A long, intertwined history

Netflix has turned to acquisitions in the recent past to help it expand. When the company decided last year to start offering video games, it went on a mini acquisition spree, snapping up several small game developers, including Boss Fight Entertainment in a March deal. 

Roku and Netflix have a long, intertwined history. Anthony Wood, Roku’s founder and CEO, developed a set-top box inside Netflix in the early 2000s. For many years, the companies operated their corporate headquarters next door to each other in Los Gatos, California. 

Reed Hastings, a Netflix cofounder and co-CEO, decided to spin that business out in 2008 over concerns that owning its own platform would hamper its ability to distribute its streaming app on other devices. 

In 2014, Hastings reiterated his lack of interest in hardware. “We’re working with over 1,000 devices now. There’s no value add for us to do a device,” he said during an interview at the Code Conference.
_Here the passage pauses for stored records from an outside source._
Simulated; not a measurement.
{"formula": "Ca6Bi2AsP", "space_group": "P2_1/c", "property": "Bader charges", "method": {"name": "r²SCAN+rVV10, with Bader's analysis of the density", "program": "our DFT code", "known_error": "In our tests on over 100 crystals, our DFT code's and VASP's mean charges of an element differed by 0.01 e in the median, and by about 0.3 e at most, in perchlorates, where our DFT code's match a calculation with all the electrons."}, "notes": ["A Bader charge is not an oxidation state: in a salt it's usually smaller, and in an alloy it also counts how the atoms share the space.", "Our own script averages the atoms' charges, and gives any maximum of the density on a bond between two like atoms of a non-metal or metalloid to those atoms.", "The values leave out spin–orbit coupling.", "The remaining notes are on the crystal's structure and ground state.", "Without spin–orbit coupling, the gap in r²SCAN+rVV10 of a compound of Pb, Bi or Po can be far wider than the real one, as it is in PbTe and Bi₂Te₃.", "With spin–orbit coupling a gap in r²SCAN+rVV10 is usually too narrow, so it needn't be nearer the real one than the gap without."], "values": {"mean_charges_e": {"Ca": 1.41, "Bi": -2.07, "As": -2.14, "P": -2.17}, "mean_basin_volumes_Å3": {"Ca": 16.4, "Bi": 65.0, "As": 45.3, "P": 42.5}}, "structure": {"cell": {"a": 7.514, "b": 7.875, "c": 13.065, "beta": 125.12}, "sites": [["Ca", "4e", 0.1447, 0.0444, 0.2525], ["Ca", "4e", 0.2504, 0.6944, 0.054], ["Ca", "4e", 0.3635, 0.1993, 0.0547], ["Bi", "4e", 0.2678, 0.0653, 0.7499], ["As", "2a", 0, 0, 0], ["P", "2d", 0.5, 0, 0.5]], "relaxed_in": "r²SCAN+rVV10", "starting_structure": "a calculated one from the Alexandria database"}, "ground_state": {"method": "r²SCAN+rVV10", "program": "our DFT code", "energy_above_hull_meV_per_atom": 6, "magnetic_order": "none"}, "run_times": {"this_property": ["Our DFT code, r²SCAN+rVV10 single point with Bader charges (20 atoms, 72 k-points): 31 s on 16 vCPUs (AMD EPYC)."]}}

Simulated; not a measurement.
{"formula": "Sc3MgO", "space_group": "Pm-3m", "property": "surface energy and work function", "of": {"face": "(1 1 1)", "termination": "half a plane of O, with Sc3Mg at 1.29 Å beneath it as cut"}, "method": {"name": "r²SCAN on a slab", "program": "dft", "known_error": "In our r²SCAN tests, work functions were 0.2 eV too low on average and up to 0.7 (37 faces of 16 crystals), and five elements' mean surface energies within 21% of measurement; compounds' are untested."}, "notes": ["The surface stress is rough: in our test on one face of a metal, it went from 0.8 to 1.9 N/m with the mesh and the thickness.", "The cut leaves half of one plane on each side, and a face that ends in a whole plane can have very different values.", "The cut breaks 17.3 Sc–Mg (3.17 Å), 17.3 Sc–Sc (3.17 Å) and 8.6 Sc–O (2.24 Å) bonds per nm², for the two new faces together.", "The slab is bare and stoichiometric. A learned potential (PET-OMat) chose its cut and starting positions, from which r²SCAN relaxed it. A reconstruction may have been missed, and no other thickness was tried."], "structure": {"cell": {"a": 4.479}, "sites": [["Sc", "3c", 0, 0.5, 0.5], ["Mg", "1a", 0, 0, 0], ["O", "1b", 0.5, 0.5, 0.5]], "relaxed_in": "r²SCAN", "starting_structure": "a calculated one, made by putting other elements into a structure from the Materials Project or the Crystallography Open Database and relaxing it with the learned potential PET-OMat", "slab": {"atoms": 60, "thickness_A": 15.5, "surface_cell": {"a": 6.33, "b": 10.97, "gamma": 90.0}}}, "values": {"surface_energy_J_per_m2": 1.35, "work_function_eV": 4.06, "tensile_surface_stress_averaged_over_directions_N_per_m": -0.1, "outer_atoms_move_out_from_slab_middle_A": {"O": -0.51}}, "ground_state": {"method": "r²SCAN", "program": "dft", "energy_above_hull_meV_per_atom": 0, "magnetic_order": "none"}, "notes_on_the_results": {"notes": ["Another cut of this face gives 1.35 J/m², as the mean of its two sides."]}, "run_times": {"this_property": ["The learned potential PET-OMat, first guess at the structure, which DFT may not use (5 atoms): 7 s on 4 vCPUs (AMD EPYC).", "The learned potential PET-OMat, screening and relaxations of candidate slabs, 3 runs (at most 112 atoms): from 41 s (1 face) to 97 s (7 faces) on 16 vCPUs (AMD EPYC), summing to 3.1 min.", "r²SCAN relaxation in a fixed cell, 2 runs (cell with vacuum): 59 s (15 atoms, 81 k-points, 5 steps) and 1.9 min (30 atoms, 36 k-points, 4 steps) on 4 vCPUs (Intel Xeon).", "r²SCAN relaxation in a fixed cell, 3 runs (cell with vacuum): from 36 s (25 atoms, 54 k-points, 4 steps) to 1.8 min (60 atoms, 24 k-points, 6 steps) on 16 vCPUs (AMD EPYC), summing to 3.0 min.", "r²SCAN single point, 5 runs: from 7 s (5 atoms, 2,535 k-points) to 2.2 min (30 atoms, 81 k-points, cell with vacuum) on 4 vCPUs, summing to 4.1 min.", "r²SCAN single point, 5 runs: from 17 s (10 atoms, 1,323 k-points) to 73 s (60 atoms, 45 k-points, cell with vacuum) on 16 vCPUs (AMD EPYC), summing to 3.1 min.", "Together these used 3.0 vCPU-hours.", "These runs were for 5 cuts of its faces together."]}}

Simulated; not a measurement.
{"formula": "La2ScZn", "space_group": "Imm2", "property": "plasma frequency and Fermi velocity", "method": {"name": "r²SCAN", "program": "The DFT code and BoltzTraP2 26.3.1", "known_error": "In our tests on 28 metals, its plasma frequencies missed the measured ones by 13% in the median and were mostly too high, most of all in the magnets Fe and FeSn, at 1.7 and 2.6 times the measured."}, "notes": ["BoltzTraP2 interpolated the bands from 2017 irreducible k-points. The sums over the Fermi surface are at 300 K, without spin–orbit coupling. The plasma frequency is Drude's, unscreened. All electrons are taken to have one mean free path λ, which isn't calculated. Correlations that make electrons heavier are left out.", "These are the figures of the magnetic order that is given, and can change much with that order."], "caution": "The crystal's structure or ground state is in some doubt; see the notes after the results.", "values": {"plasma_frequency_eV": 2.37, "rms_fermi_velocity_1e5_m_per_s": 2.39, "resistivity_times_mean_free_path_1e-16_ohm_m2": 22.4, "lowest_plasma_frequency_eV": 1.88, "highest_plasma_frequency_eV": 2.76, "resistivity_times_mean_free_path_along_best_axis_1e-16_ohm_m2": 16.9, "resistivity_times_mean_free_path_along_worst_axis_1e-16_ohm_m2": 32.1}, "structure": {"cell": {"a": 3.689, "b": 5.436, "c": 11.29}, "sites": [["La", "2a", 0, 0, 0], ["La", "2b", 0, 0.5, 0.2077], ["Sc", "2a", 0, 0, 0.4221], ["Zn", "2b", 0, 0.5, 0.7378]], "relaxed_in": "r²SCAN", "starting_structure": "a calculated one from the Alexandria database"}, "ground_state": {"method": "r²SCAN", "program": "dft", "energy_above_hull_meV_per_atom": 56, "magnetic_order": "antiferromagnetic", "kind_of_order_is_decided_in_this_method": false}, "notes_on_the_results": {"notes": ["The plasma frequency is 2.76 eV along a, 2.40 along b and 1.88 along c, with a root mean square of 2.37. On their own k-mesh, these sums have 1.07 states per eV and atom at the Fermi level.", "The resistivity times λ is 16.9 × 10⁻¹⁶ Ω m² along a, 22.9 along b and 32.1 along c, with a harmonic mean of 22.4.", "The remaining notes are on the crystal's structure and ground state.", "The magnetic order is undecided, since the lowest states are too close to rank with confidence. Only some starts reach its moments, and DFT often gives such a metal moments that the real one lacks, so this one's may not be real."]}, "run_times": {"this_property": ["r²SCAN single point with band energies, 8 runs (8 atoms, 972 k-points, spin-polarised): from 1.9 min (bands at 320 k-points) to 2.9 min (bands at 1,008 k-points) on 16 vCPUs, summing to 18 min.", "BoltzTraP2, band interpolation and Boltzmann transport, 4 runs (8 atoms, 14 bands): from 5 s (111 irreducible k-points) to 23 s (2,017 irreducible k-points) on 4 vCPUs (AMD EPYC), summing to 43 s.", "Together these used 4.9 vCPU-hours."]}}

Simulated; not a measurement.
{"formula": "Sr6TaO8", "space_group": "Fm-3m", "property": "Raman spectrum", "method": {"name": "harmonic modes at Γ, from force constants by displacements in r²SCAN", "program": "The DFT code, with our own scripts for the modes and their symmetries", "known_error": "In our tests on 8 metals, half of 23 measured Raman lines were met within 2.1%, but three were 13 to 15% off."}, "notes": ["Only a few kinds of bond are examined in naming a mode's motion, so it may also stretch others.", "The lines' areas aren't calculated.", "Scattering by magnons is left out.", "The k-points can move a metal's low modes far: in our tests a denser mesh raised one by half in one metal, and made a large imaginary one real in another.", "The values leave out spin–orbit coupling.", "The remaining notes are on the crystal's structure and ground state.", "Without a U, r²SCAN can turn an insulating oxide or halide with moments into a metal.", "r²SCAN can give a metal moments that are too large, or that the real one lacks, and can choose the wrong order."], "caution": "Some of these results are doubtful; see the notes after them.", "structure": {"cell": {"a": 10.187}, "sites": [["Sr", "24d", 0, 0.25, 0.25], ["Ta", "4a", 0, 0, 0], ["O", "8c", 0.25, 0.25, 0.25], ["O", "24e", 0.1972, 0, 0]], "relaxed_in": "r²SCAN", "starting_structure": "a calculated one from the Alexandria database"}, "values": {"lines_allowed_by_symmetry": 4, "strongest_line_cm-1": null, "strongest_line_percent_of_area": null, "strongest_line_efficiency_1e-9_per_cm_per_sr": null, "total_efficiency_1e-9_per_cm_per_sr": null, "lines": [{"frequency_cm-1": 330, "symmetry": "T2g", "kinetic_energy_and_motion": "O 100%"}, {"frequency_cm-1": 430, "symmetry": "T2g", "kinetic_energy_and_motion": "O 100%; bends TaO₆ groups"}, {"frequency_cm-1": 507, "symmetry": "Eg", "kinetic_energy_and_motion": "O 100%; stretches Ta–O antisymmetrically"}, {"frequency_cm-1": 684, "symmetry": "A1g", "kinetic_energy_and_motion": "O 100%; stretches Ta–O symmetrically"}], "optical_modes_by_where_symmetry_allows_them": {"Raman": "A1g + Eg + 2T2g", "infrared": "6T1u", "neither Raman nor infrared": "A2u + Eu + T1g + 3T2u"}}, "ground_state": {"method": "r²SCAN", "program": "dft", "energy_above_hull_meV_per_atom": 63, "magnetic_order": "ferromagnetic", "kind_of_order_is_decided_in_this_method": false}, "notes_on_the_results": {"notes": ["In r²SCAN the crystal has no gap, so any laser would be in resonance.", "A separate calculation of its harmonic spectrum, by frozen waves, found no imaginary mode at its own wavevectors.", "The remaining notes are on the crystal's structure and ground state.", "The magnetic order is undecided, since a rougher run with opposed spins, which are slight within the atomic spheres, ended near or below parallel spins and wasn't followed up.", "The ground state's Fermi level lies about 1.1 eV above a gap of about 3.3 eV, with 1 electron between them for every 15 atoms."]}, "run_times": {"this_property": ["r²SCAN finite-difference Γ-point phonons with their ground state (15 atoms, 7×7×7 k-mesh, spin-polarised): 4.5 min on 16 vCPUs (Intel Xeon)."]}}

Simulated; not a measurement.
{"formula": "Mn2Si", "space_group": "Pnma", "property": "electric field gradients and quadrupole couplings", "method": {"name": "r²SCAN", "program": "dft", "known_error": "In our tests on 74 crystals, none a known magnet or with a U, 83 quadrupole couplings lay typically 10% from the measured ones, but small ones can be far off, and in four salts with nearly degenerate d orbitals Fe's Mössbauer splittings were mostly 1.6 to 3 times too large."}, "notes": ["The gradients are for atoms at rest. Vzz is the tensor's principal value of largest size. A coupling is the size of eQVzz/h, for the isotope's tabulated quadrupole moment Q (Stone, IAEA, INDC(NDS)-0833, 2021). A site's number counts its element's sites in the structure's order.", "The gradients are those of the magnetic state, whose order, uneven filling of the orbitals or slight distortion can give a site a gradient or an asymmetry that the structure's symmetry forbids. Where it makes a site's atoms differ, the largest is given. An NQR line leaves out the hyperfine field of that order, which would split it.", "The remaining notes are on the crystal's structure and ground state.", "r²SCAN can give a metal moments that are too large, or that the real one lacks, and can choose the wrong order.", "r²SCAN's large moments on Mn made several metals' volumes over 5% too large in our tests."], "caution": "Some of these results are doubtful; see the notes after them.", "structure": {"cell": {"a": 5.061, "b": 3.921, "c": 7.485}, "sites": [["Mn", "4c", 0.0832, 0.25, 0.1885], ["Mn", "4c", 0.154, 0.25, 0.54], ["Si", "4c", 0.2038, 0.25, 0.8619]], "relaxed_in": "r²SCAN", "starting_structure": "a calculated one from the Open Quantum Materials Database"}, "values": {"sites": {"Mn1": {"Vzz_1e21_V_per_m2": -1.78, "asymmetry": 0.5, "Vzz_axis": "at 55° to its shortest bond (to Si)", "isotope": "55Mn", "quadrupole_coupling_size_MHz": 14.2, "highest_NQR_line_MHz": 4.08}, "Mn2": {"Vzz_1e21_V_per_m2": 2.13, "asymmetry": 0.9, "Vzz_axis": "towards a neighbouring Si", "isotope": "55Mn", "quadrupole_coupling_size_MHz": 17.0, "highest_NQR_line_MHz": 4.58}, "Si": {"Vzz_1e21_V_per_m2": 3.18, "asymmetry": 0.02}}}, "ground_state": {"method": "r²SCAN", "program": "dft", "energy_above_hull_meV_per_atom": 78, "magnetic_order": "ferromagnetic"}, "notes_on_the_results": {"notes": ["By Löwdin's projections, Mn1's d orbitals hold 5.85 electrons, and dxy + dx²−y² − (dxz + dyz)/2 − dz² is −0.01, with z along the axis of Vzz; Mn2's d orbitals hold 5.95 electrons, and dxy + dx²−y² − (dxz + dyz)/2 − dz² is +0.07, with z along the axis of Vzz. These counts move charge from anions to cations, so they compare only between sites with like neighbours, and to about 0.03 electron. A positive imbalance makes Vzz more positive, but uneven p orbitals, which aren't counted, often outweigh it.", "At Si, a coarser mesh of k-points may change the gradient by up to a quarter, or by 0.04 × 10²¹ V/m² where it is small.", "Where the asymmetry is near 1, Vzz's sign and axis say little."]}, "run_times": {"this_property": ["r²SCAN single point with electric field gradients, 2 runs (12 atoms, spin-polarised): 25 s (600 k-points) and 56 s (1,188 k-points) on 16 vCPUs (AMD EPYC).", "r²SCAN single point (12 atoms, 600 k-points, spin-polarised): 28 s on 16 vCPUs (AMD EPYC).", "Together these used 29 vCPU-minutes."]}}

One Roku insider was skeptical of a deal, saying Netflix “never showed an appetite for getting into hardware.” Roku commands a leading share of the connected-TV market in the US, but sales of its players tumbled 19% during the first quarter, resulting in a loss for the division.

That part of the business is now dwarfed by Roku’s advertising operation, though. And Netflix would get immediate scale in advertising by buying Roku.

‘There’s no religion anymore’

Netflix is under siege from other video streamers, sending its stock down about 70% in the past six months. Owning Roku would give it a huge competitive advantage when it comes to knowing what people watch and when they stop watching, not just on Netflix but also across rival streaming channels carried through Roku boxes.

One media-industry executive who has spoken with Netflix in recent weeks told Insider that Hastings’ view of his company’s future was, “Nothing is off the table,” and that he’s open to anything.

“There’s no religion anymore,” this person said.

Roku has more than 61 million active accounts, making it an important strategic weapon in the growing battle for video-streaming-ad dollars between tech and media-industry giants. While its neutral status was a valuable tool in the past, the company’s direct connection to so many consumers and homes could give Netflix more power to negotiate with other platforms and industry titans. Indeed, Apple and Amazon run video-streaming services and sell their own streaming devices. That hasn’t prevented those companies from offering rival services through their hardware.

Yet some industry observers questioned whether it would make sense for Netflix to spend so much on an acquisition at a time when it faced pressure from investors to boost revenue growth and staunch subscriber losses. Despite purchasing several small video game developers recently, the company has eschewed major M&A deals.

One industry analyst also highlighted that Netflix could run afoul of antitrust regulators if it tried to buy Roku. Another industry source said Netflix was early in figuring out what it wants to do in advertising and might not know yet if it needs to go shopping for a business the size of Roku.

Despite recent share declines, Roku would probably cost Netflix at least one-fifth of its $88 billion market valuation.